You have to think carefully about what you want to count.
If you want the number of price changes regardless of the days, you can do this:
df %>% group_by(item) %>%
summarise(Price_changed_over_all_days =
sum((lead(price) - price)!=0, na.rm = TRUE))
# A tibble: 3 x 2
# item Price_changed_over_all_days
# <chr> <int>
#1 x 24
#2 y 30
#3 z 24
However, if you want to count the number of price changes in particular days, you will get something like this:
df %>% group_by(item, bought_date) %>%
summarise(Price_changed_in_one_day =
sum((lead(price) - price)!=0, na.rm = TRUE))
# A tibble: 6 x 3
# Groups: item [3]
# item bought_date Price_changed_in_one_day
# <chr> <dttm> <int>
#1 x 2020-09-21 00:00:00 3
#2 x 2020-09-22 00:00:00 20
#3 y 2020-09-21 00:00:00 4
#4 y 2020-09-22 00:00:00 26
#5 z 2020-09-21 00:00:00 5
#6 z 2020-09-22 00:00:00 18
It's just that in this case, you have a lot more rows in the summary table. If you only want one table, you have to somehow assemble it and decide some stats based on the values for the days. Maybe the average will be appropriate here?
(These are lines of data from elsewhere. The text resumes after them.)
Cu3Al2Zn2 (space group C2/m)
functional: ML-r2SCAN
R_min at the reflectivity dip: 58.1 %

Tl4TeSe5 (space group #107)
functional: ML-r2SCAN+rVV10
R_min at the reflectivity dip: 37.3 %

RhRuO4 (space group #109)
functional: ML-r2SCAN
R_min at the reflectivity dip: 24.1 %

Y4AsSnS2 (space group P2/m)
functional: ML-r2SCAN
R_min at the reflectivity dip: 31.1 %

Sc4SnS3 (space group #166)
functional: ML-r2SCAN+rVV10
R_min at the reflectivity dip: 36.6 %

Ca3Pd4As4 (space group Pmmm)
functional: ML-r2SCAN
R_min at the reflectivity dip: 35.0 %

YNiZn4 (space group #187)
functional: ML-r2SCAN
R_min at the reflectivity dip: 44.4 %

Pd2MgV4Zn3 (space group P-4m2)
functional: ML-r2SCAN
R_min at the reflectivity dip: 53.7 %

NdHf2Ag (space group #225)
functional: ML-r2SCAN
R_min at the reflectivity dip: 48.9 %

HfMgZr5B4N4 (space group #129)
functional: ML-r2SCAN
R_min at the reflectivity dip: 38.7 %

Ta4CoAs (space group #124)
functional: ML-r2SCAN
R_min at the reflectivity dip: 50.9 %

Y4ZrRu5 (space group #123)
functional: ML-r2SCAN
R_min at the reflectivity dip: 39.1 %

Sc2BiSb (space group #166)
functional: ML-r2SCAN+rVV10
R_min at the reflectivity dip: 42.3 %

Y2Rh4GaSn3 (space group #115)
functional: ML-r2SCAN
R_min at the reflectivity dip: 45.4 %

TiPtAl5 (space group #123)
functional: ML-r2SCAN
R_min at the reflectivity dip: 45.0 %

Ir2Fe2Zn (space group #166)
functional: ML-r2SCAN
R_min at the reflectivity dip: 53.7 %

# Values estimated by a neural network for known or invented materials

Compound	Space group	Theory	Bulk modulus [GPa]
SnMoO5	C2/m	ML-r²SCAN+rVV10	85
Ag2CaSiSe2S2	P-1	ML-r²SCAN+rVV10	48.2
Cs4NiPtAs4	Amm2	ML-r²SCAN+D4	21.7
Pd6OsAu	Pm-3	ML-r2SCAN meta-GGA	200
Na2CuHfO4	C2/m	ML-r²SCAN+U	98
Mg4Zr5Rh6	Fd-3m	ML-r2SCAN meta-GGA	125
Sr2Ni2(PO4)3F2	P-1	ML-r²SCAN+U	73
ZrCo2O4	Pnma	ML-r²SCAN+U	177
BGGS (BaGa2GeS6)	C2/c	ML-r²SCAN+rVV10	35.7
SrCu2Ga	Fm-3m	ML-r2SCAN meta-GGA	58
Nb4Ru5Zn	P4/mmm	ML-r2SCAN meta-GGA	234
MgIn4P2	Cmmm	ML-r²SCAN+rVV10	45.7
LiInTeS	Cc	ML-r²SCAN+rVV10	33.3
La2PtSn3	Cm	ML-r2SCAN meta-GGA	71
CdLaScHfO6	Pc	ML-r2SCAN meta-GGA	171
MnSn10As7P2	P3	ML-r2SCAN meta-GGA	43.7
GaNi8Ag2Pt3	R-3m	ML-r2SCAN meta-GGA	187
Ca9In5Ge3Rh3C12	P4/mmm	ML-r²SCAN+D4	82
CoFeGe2O7	P1	ML-r²SCAN+U	144
Sc2Ga2Si3Te5S6	R-3	ML-r²SCAN+rVV10	26.2
C17H15N7O	P-1	ML-r2SCAN meta-GGA	11.6
TiWIr6	P4/mmm	ML-r2SCAN meta-GGA	348
InS(SH)	Pmn21	ML-r²SCAN+rVV10	47.7
Ta5Mn2V2Mo2C11	P4/mmm	ML-r2SCAN meta-GGA	295
Ir2CuB2	P-3m1	ML-r2SCAN meta-GGA	240
La2YAg3Te6	P-1	ML-r²SCAN+rVV10	44.2
CdGe2Te3	Immm	ML-r²SCAN+rVV10	53
LaCo2Ge2	I4/mmm	ML-r2SCAN meta-GGA	99
RaCaBiTaO6	P21/m	ML-r2SCAN meta-GGA	96
KBiTe2	R-3	ML-r²SCAN+rVV10	26.9
Ni5Al	Pmm2	ML-r2SCAN meta-GGA	205
Y4AuZn2Al	R-3m	ML-DFT (PBEsol)	74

I do not know that.
df %>% group_by(item) %>%
summarise(Price_changed_over_all_days =
sum((lead(price) - price)!=0, na.rm = TRUE)) %>%
left_join(
df %>% group_by(item, bought_date) %>%
summarise(Price_changed_in_one_day =
sum((lead(price) - price)!=0, na.rm = TRUE)) %>%
group_by(item) %>%
summarise(Price_changed_in_one_day =
mean(Price_changed_in_one_day)
), by= "item")
# A tibble: 3 x 3
# item Price_changed_over_all_days Price_changed_in_one_day
# <chr> <int> <dbl>
#1 x 24 11.5
#2 y 30 15
#3 z 24 11.5
Also note that price changes can occur at the turn of the day and therefore the sum of changes in several days for a given product does not have to equal the sum of all price changes for that product. In your case, this is the case for product "x".
Upvotes: 4